In the Bar Boulud restaurant review, which starter does MrV call the most entertaining he has had for years?

*** Opening of Source document ***

Tuesday, June 28, 2011

Bar Boulud, Knightsbridge

Mr Oil and Mr Vinegar have been to Knightsbridge - to Bar Boulud, the second and lesser-known restaurant at the Mandarin Oriental hotel, tucked under Heston Blumenthal’s London flagship.

MrV: It looked a bit empty on the way in. People probably couldn’t get here because of all the police causing a jam on Park Lane.
MrO: There was a big Chinese delegation upstairs - perhaps at Heston’s place.
MrV: Why is it that no foreign dignitaries can do anything in London without involving hundreds if not thousands of police? I am convinced that it is a PR stunt by Scotland Yard to counteract the obvious worthlessness of modern policing.
MrO: Er, that is rather a large statement, which has little to do with restaurants.
MrV: Maybe so, but we all pay for this rubbish policing and it’s reflected in the cost of our restaurant bills, our taxis and everything else. The Home Office deliberately obfuscates the cost but it is somewhere north of £20 billion a year, despite the Tories’ half-hearted cost-cutting. It’d be cheaper and more effective to reintroduce the hue and cry, which served us well for thousands of years.
MrO: Anyway, what did we think of Bar Boulud.
MrV: Inevitably, it suffers from having an internationally-stretched celebrity chef at its helm. Daniel Boulud has restaurants all over the United States and if he spent all his time in Knightsbridge I guess his partners elsewhere would want to know why.
MrO: Didn’t you like the food?
MrV: It was mixed. Very little was excellent. The Coward Burger...
MrO: It was called the Frenchie burger...
MrV: ...whatever – was bland, inexcusably under-seasoned. And the grilled prawns had an excellent flavour but had been left too long on the chargrill and were caramelised to the point of leatheriness on one side.
MrO: You raved about the starter.
MrV: I did, and rightly so. The pigs’ ears had been deep-fried at such a temperature that they were halfway between pork crackling and prawn crackers. Quite the most entertaining starter I’ve had for years. The noise of people cracking and crunching them was audible throughout the restaurant, like a minor fireworks display.
MrO: I loved the space. It is big but sort of bitty so that it feels more intimate.
MrV: Which makes it harder to catch the eye of a waiter.
MrO: I also liked my starter – the sausage roll in brioche.
MrV: It was an interesting texture, to be sure, but the brioche drowned the flavour of the sausage meat. I wouldn’t try it again.
MrO: But would you try the restaurant again?
MrV: I would. The atmosphere, air conditioning and quality of the sorbets alone warrant another visit.
MrO: I particularly like the offer of one glass at a time from a very large bottle of fine wine. It means you can drink well but not to excess. Not that that would interest you.
MrV: I agree. That is a fine innovation. But I wish they’d tidy up the food menu and also make it a bit more coherent. Main course prices lurching from £11.50 to £44 just leave one feeling confused and irritable, as if they are inviting you to be either a miser or a fool.

*** Close of Source document ***
*** Opening of Collected data ***

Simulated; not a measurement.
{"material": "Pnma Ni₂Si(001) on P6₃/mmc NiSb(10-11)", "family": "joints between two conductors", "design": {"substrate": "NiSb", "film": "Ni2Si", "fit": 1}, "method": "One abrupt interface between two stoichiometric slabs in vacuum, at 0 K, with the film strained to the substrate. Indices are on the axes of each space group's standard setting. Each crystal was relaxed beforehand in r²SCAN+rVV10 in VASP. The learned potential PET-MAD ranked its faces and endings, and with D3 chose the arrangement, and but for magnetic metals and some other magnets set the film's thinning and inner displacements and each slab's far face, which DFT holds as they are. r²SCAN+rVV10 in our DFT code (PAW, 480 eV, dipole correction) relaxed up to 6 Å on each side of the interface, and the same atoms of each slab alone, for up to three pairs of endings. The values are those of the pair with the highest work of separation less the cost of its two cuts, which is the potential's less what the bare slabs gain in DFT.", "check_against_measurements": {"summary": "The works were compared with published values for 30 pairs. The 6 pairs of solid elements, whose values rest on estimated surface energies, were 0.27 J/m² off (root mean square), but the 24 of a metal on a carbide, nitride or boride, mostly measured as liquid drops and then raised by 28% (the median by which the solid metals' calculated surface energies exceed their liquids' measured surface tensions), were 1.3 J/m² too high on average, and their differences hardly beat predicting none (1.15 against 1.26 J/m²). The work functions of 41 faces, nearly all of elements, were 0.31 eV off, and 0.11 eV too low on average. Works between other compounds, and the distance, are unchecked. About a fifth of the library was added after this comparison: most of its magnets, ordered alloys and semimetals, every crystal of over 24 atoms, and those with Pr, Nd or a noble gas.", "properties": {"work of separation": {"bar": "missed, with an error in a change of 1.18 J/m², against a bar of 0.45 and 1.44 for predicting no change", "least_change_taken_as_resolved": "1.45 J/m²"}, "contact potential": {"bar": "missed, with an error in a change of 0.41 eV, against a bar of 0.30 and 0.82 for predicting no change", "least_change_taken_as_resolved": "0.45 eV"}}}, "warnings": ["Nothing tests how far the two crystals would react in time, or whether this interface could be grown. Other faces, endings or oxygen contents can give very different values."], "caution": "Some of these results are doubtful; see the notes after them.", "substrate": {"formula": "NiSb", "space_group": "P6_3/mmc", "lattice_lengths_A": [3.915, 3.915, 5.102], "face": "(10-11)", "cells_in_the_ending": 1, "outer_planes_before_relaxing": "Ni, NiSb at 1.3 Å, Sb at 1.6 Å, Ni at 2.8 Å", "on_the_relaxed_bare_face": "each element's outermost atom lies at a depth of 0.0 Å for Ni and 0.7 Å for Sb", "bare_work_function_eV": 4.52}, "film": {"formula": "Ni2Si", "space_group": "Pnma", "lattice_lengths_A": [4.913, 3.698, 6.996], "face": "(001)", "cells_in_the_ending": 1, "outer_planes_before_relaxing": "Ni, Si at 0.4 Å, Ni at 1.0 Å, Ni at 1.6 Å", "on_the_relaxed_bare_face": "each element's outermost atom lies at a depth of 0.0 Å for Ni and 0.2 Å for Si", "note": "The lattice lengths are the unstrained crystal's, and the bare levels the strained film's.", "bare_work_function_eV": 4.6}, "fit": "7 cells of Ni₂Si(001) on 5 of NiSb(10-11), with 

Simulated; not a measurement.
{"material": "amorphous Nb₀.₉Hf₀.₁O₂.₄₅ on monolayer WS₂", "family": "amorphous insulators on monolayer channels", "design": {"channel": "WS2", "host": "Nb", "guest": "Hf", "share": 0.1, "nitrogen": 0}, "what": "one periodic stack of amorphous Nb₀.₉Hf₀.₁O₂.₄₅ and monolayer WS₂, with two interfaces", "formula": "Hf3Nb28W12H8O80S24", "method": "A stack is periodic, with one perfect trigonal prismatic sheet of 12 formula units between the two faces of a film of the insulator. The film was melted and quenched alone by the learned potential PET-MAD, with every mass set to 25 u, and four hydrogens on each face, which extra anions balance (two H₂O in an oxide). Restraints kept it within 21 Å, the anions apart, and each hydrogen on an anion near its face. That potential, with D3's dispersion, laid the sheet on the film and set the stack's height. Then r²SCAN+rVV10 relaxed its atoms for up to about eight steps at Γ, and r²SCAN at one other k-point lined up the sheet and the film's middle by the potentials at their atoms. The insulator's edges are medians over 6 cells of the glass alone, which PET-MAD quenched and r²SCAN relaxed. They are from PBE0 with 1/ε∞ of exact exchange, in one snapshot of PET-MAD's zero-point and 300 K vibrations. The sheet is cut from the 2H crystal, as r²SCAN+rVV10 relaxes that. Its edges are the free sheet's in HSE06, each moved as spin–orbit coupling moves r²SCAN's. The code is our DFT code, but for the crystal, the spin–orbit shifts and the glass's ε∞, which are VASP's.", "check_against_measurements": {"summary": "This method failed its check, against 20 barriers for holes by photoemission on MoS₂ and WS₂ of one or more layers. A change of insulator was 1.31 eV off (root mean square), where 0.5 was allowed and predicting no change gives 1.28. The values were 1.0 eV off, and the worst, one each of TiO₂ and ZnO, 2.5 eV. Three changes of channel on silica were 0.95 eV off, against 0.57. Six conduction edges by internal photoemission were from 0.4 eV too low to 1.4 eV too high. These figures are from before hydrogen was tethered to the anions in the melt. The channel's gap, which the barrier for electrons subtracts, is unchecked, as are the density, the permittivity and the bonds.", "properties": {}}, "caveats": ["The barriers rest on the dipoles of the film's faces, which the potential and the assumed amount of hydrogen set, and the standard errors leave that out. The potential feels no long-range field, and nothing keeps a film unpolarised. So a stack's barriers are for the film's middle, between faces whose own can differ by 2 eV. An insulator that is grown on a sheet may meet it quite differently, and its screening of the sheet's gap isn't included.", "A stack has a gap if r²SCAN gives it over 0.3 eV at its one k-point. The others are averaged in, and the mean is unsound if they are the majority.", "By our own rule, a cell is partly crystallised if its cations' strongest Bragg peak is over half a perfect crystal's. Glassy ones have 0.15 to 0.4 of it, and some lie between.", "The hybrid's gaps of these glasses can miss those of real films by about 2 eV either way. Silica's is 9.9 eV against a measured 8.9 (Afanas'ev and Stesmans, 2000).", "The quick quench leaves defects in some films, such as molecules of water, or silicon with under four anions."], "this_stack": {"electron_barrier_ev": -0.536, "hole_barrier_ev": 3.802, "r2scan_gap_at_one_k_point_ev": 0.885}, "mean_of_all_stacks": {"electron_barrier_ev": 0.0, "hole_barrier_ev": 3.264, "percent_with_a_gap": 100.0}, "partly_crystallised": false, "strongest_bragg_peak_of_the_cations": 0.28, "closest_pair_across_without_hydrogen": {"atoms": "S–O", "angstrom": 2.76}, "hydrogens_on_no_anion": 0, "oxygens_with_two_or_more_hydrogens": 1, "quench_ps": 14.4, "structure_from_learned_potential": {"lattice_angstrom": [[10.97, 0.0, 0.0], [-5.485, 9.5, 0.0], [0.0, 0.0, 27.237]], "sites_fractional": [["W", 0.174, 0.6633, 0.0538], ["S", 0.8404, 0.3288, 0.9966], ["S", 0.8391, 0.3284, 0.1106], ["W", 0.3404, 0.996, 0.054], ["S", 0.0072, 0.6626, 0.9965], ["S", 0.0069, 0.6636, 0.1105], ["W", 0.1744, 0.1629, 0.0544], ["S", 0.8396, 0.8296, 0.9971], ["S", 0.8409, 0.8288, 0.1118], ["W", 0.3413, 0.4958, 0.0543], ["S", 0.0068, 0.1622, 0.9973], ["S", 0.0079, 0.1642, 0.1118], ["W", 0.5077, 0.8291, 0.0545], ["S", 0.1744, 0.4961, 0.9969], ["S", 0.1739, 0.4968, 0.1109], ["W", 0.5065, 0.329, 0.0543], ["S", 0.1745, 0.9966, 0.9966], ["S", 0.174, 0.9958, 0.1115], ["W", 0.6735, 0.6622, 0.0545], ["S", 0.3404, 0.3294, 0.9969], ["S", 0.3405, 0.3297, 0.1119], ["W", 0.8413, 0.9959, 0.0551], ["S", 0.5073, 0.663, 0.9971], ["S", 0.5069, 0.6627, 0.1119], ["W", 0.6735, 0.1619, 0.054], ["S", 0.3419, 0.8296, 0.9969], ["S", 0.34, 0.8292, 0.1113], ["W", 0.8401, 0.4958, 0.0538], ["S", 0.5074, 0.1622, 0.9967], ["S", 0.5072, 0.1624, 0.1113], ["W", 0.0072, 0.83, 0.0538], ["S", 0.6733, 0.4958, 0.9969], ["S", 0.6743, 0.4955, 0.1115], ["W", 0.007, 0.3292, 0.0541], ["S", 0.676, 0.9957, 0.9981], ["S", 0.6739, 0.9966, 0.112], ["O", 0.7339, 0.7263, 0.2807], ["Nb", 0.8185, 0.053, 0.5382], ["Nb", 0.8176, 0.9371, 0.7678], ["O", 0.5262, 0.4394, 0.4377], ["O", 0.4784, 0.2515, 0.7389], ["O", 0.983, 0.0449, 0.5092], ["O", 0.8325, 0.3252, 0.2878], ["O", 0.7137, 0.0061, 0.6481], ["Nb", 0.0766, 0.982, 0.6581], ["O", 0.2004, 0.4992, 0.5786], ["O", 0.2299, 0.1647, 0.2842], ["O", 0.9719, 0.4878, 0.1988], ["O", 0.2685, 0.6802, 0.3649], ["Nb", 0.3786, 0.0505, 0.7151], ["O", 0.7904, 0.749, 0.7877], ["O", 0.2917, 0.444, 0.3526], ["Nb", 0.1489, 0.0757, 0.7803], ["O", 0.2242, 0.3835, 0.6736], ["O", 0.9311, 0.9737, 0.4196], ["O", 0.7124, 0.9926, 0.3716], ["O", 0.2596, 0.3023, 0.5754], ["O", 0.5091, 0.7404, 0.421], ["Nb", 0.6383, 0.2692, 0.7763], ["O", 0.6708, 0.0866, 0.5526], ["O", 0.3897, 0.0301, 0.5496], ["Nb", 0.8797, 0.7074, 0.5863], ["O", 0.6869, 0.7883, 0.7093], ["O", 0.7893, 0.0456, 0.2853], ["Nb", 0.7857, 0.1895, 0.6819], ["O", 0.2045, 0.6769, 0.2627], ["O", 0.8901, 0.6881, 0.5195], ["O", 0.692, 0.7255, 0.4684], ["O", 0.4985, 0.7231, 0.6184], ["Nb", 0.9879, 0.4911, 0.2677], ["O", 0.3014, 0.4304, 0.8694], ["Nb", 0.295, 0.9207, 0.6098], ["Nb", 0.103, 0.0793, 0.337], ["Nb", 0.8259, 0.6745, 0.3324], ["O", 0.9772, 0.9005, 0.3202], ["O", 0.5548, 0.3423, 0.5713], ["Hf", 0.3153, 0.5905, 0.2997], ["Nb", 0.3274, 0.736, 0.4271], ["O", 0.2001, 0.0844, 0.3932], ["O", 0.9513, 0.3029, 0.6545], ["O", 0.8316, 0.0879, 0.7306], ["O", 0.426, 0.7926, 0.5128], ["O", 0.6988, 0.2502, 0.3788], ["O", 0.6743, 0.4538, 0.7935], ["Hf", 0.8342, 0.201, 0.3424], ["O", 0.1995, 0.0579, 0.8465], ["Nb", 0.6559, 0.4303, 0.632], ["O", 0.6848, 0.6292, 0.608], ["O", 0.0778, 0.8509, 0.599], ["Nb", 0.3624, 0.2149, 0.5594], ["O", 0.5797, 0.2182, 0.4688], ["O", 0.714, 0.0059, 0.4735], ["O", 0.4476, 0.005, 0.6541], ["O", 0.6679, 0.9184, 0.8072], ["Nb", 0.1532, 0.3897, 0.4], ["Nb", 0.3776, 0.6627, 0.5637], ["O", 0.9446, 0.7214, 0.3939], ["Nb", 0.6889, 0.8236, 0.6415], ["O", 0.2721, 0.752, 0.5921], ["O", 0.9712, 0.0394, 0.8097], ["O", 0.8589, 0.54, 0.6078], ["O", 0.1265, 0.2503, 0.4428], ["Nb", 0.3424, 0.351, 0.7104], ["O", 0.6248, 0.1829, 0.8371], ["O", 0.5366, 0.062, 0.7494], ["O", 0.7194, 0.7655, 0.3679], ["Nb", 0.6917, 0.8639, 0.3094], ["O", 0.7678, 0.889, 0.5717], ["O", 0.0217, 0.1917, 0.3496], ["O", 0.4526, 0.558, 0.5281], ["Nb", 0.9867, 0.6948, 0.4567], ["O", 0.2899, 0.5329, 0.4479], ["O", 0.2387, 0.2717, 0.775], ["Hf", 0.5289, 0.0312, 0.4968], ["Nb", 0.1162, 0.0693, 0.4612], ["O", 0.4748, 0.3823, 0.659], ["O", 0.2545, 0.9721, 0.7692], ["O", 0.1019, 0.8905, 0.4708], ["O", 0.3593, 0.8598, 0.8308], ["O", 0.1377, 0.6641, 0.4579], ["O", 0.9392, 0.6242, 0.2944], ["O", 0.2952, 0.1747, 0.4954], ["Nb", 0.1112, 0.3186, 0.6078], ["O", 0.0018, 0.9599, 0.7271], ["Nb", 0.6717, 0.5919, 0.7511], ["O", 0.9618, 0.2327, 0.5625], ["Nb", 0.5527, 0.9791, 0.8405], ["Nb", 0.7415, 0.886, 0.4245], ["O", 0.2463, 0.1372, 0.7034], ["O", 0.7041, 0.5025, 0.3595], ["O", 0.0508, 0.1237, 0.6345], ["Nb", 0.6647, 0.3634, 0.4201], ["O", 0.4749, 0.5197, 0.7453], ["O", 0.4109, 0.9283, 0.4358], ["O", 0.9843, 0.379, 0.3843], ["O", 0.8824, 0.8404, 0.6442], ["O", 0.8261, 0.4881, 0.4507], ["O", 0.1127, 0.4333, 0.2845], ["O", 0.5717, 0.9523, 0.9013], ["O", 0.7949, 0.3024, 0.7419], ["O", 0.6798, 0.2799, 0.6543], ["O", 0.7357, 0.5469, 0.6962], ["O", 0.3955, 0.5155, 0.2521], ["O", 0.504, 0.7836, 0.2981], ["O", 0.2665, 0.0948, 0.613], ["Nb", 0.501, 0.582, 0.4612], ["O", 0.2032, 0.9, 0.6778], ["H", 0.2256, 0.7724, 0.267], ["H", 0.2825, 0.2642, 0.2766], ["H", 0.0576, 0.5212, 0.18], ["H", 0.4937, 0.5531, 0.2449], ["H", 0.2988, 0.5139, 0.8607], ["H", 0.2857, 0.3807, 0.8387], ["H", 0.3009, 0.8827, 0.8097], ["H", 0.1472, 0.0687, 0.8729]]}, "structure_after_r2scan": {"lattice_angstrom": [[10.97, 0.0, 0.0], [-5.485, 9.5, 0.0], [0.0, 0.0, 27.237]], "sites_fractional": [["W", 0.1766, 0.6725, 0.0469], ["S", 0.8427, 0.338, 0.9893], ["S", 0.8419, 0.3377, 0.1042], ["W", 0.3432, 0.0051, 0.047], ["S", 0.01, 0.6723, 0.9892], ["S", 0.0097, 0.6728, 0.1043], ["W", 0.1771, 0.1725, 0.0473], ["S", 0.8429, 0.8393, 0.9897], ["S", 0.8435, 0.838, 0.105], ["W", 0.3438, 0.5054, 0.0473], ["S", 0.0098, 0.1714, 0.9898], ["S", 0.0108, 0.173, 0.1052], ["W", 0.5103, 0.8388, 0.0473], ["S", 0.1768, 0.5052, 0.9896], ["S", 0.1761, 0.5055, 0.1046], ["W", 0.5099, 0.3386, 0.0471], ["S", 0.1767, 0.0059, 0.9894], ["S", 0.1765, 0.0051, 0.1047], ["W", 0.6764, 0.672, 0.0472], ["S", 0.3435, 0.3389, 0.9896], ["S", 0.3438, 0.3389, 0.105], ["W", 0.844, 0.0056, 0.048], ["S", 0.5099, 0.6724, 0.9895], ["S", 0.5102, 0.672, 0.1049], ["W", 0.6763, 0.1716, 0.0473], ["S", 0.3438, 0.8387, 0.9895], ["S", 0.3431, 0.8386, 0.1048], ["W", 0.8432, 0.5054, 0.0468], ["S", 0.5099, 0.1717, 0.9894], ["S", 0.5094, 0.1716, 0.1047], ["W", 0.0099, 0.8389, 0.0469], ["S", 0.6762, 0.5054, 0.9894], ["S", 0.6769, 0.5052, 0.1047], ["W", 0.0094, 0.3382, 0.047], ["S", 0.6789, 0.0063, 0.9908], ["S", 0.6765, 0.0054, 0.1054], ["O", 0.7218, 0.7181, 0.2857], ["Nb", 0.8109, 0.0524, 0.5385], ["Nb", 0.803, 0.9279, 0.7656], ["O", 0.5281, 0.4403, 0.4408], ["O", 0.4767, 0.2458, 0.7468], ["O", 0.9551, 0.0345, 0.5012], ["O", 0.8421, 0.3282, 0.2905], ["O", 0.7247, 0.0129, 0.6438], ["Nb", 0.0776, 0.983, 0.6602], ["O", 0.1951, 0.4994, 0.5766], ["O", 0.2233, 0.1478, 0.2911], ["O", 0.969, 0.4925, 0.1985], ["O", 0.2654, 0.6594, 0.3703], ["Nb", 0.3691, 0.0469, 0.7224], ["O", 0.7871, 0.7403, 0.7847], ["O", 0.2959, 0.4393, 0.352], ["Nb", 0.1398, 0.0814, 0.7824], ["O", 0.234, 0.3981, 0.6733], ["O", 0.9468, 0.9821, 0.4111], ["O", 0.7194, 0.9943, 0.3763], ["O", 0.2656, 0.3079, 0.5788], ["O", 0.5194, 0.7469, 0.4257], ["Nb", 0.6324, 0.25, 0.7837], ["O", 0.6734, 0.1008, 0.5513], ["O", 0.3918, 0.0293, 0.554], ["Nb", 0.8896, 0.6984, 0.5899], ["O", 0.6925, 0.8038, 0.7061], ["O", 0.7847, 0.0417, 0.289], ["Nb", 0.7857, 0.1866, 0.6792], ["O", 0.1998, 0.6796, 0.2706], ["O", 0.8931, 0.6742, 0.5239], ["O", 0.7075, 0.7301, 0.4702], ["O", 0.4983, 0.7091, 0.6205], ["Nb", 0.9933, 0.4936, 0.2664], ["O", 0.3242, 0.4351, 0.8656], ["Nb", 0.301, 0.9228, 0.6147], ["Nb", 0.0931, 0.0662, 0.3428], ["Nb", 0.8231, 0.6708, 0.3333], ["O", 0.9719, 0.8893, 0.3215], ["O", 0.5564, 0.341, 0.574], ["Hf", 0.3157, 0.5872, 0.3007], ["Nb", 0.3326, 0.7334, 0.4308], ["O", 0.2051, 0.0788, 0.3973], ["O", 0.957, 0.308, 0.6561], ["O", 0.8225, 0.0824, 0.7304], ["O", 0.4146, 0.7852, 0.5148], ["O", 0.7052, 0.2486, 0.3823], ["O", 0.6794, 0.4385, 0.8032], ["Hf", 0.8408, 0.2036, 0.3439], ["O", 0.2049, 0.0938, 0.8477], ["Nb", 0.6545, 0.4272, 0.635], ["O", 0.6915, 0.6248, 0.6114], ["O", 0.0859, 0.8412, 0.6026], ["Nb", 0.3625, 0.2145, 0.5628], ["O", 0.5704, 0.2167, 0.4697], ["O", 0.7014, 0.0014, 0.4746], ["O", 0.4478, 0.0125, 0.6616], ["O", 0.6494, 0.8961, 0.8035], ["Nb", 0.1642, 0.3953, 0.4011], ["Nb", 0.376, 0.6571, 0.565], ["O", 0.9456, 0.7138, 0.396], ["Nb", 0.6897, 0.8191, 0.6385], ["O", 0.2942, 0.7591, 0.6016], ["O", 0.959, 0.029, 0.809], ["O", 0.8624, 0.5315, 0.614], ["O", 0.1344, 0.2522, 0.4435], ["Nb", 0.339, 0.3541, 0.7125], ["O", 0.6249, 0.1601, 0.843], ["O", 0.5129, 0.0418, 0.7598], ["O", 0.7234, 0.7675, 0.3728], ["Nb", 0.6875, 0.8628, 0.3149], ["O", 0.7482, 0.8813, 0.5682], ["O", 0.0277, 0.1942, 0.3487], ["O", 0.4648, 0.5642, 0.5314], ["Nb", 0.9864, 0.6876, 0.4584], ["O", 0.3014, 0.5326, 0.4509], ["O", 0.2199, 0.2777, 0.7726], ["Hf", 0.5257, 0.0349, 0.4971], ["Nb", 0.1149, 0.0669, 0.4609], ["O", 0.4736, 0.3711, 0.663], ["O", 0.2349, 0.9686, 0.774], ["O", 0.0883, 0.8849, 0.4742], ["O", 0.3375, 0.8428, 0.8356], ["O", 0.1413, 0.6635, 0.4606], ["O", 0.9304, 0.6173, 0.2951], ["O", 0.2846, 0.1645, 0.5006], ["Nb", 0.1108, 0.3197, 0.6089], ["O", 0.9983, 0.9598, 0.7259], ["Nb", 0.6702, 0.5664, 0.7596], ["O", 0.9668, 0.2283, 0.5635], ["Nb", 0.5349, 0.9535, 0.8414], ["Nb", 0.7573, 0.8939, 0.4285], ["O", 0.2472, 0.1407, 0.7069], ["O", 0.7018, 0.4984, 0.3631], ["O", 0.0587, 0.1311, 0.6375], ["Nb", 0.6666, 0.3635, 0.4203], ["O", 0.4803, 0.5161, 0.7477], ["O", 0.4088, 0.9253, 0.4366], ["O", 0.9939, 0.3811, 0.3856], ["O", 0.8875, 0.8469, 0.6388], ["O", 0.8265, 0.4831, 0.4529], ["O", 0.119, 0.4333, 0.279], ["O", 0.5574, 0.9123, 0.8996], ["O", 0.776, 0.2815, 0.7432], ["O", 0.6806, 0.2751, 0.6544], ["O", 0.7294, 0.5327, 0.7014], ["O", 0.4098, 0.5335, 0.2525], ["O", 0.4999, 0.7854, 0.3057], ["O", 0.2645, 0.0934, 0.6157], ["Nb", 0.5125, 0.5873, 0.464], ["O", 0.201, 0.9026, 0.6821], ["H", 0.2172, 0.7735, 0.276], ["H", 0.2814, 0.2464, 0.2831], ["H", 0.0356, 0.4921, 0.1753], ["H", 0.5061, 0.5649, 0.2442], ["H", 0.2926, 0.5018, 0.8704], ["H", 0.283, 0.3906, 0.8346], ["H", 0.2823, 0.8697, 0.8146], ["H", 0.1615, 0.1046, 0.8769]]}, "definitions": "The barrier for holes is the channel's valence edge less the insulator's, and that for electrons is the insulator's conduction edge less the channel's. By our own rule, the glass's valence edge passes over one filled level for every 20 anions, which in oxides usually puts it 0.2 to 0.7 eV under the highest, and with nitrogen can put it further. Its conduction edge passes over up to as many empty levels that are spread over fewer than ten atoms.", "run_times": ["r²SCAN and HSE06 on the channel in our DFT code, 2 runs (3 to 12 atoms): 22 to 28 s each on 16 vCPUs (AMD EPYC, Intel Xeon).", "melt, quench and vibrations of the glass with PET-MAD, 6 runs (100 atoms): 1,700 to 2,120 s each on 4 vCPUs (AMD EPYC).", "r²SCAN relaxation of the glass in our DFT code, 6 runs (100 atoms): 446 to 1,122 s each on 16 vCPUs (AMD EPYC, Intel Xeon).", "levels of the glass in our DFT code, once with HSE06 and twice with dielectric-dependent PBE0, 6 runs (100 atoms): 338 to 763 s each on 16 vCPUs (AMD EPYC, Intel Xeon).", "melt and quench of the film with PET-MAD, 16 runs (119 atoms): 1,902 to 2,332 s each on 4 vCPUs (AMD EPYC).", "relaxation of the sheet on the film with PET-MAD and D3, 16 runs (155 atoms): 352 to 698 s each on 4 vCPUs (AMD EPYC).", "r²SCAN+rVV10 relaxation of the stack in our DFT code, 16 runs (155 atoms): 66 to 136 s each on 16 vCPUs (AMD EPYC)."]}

*** Close of Collected data ***

Reply:
The deep-fried pigs' ears.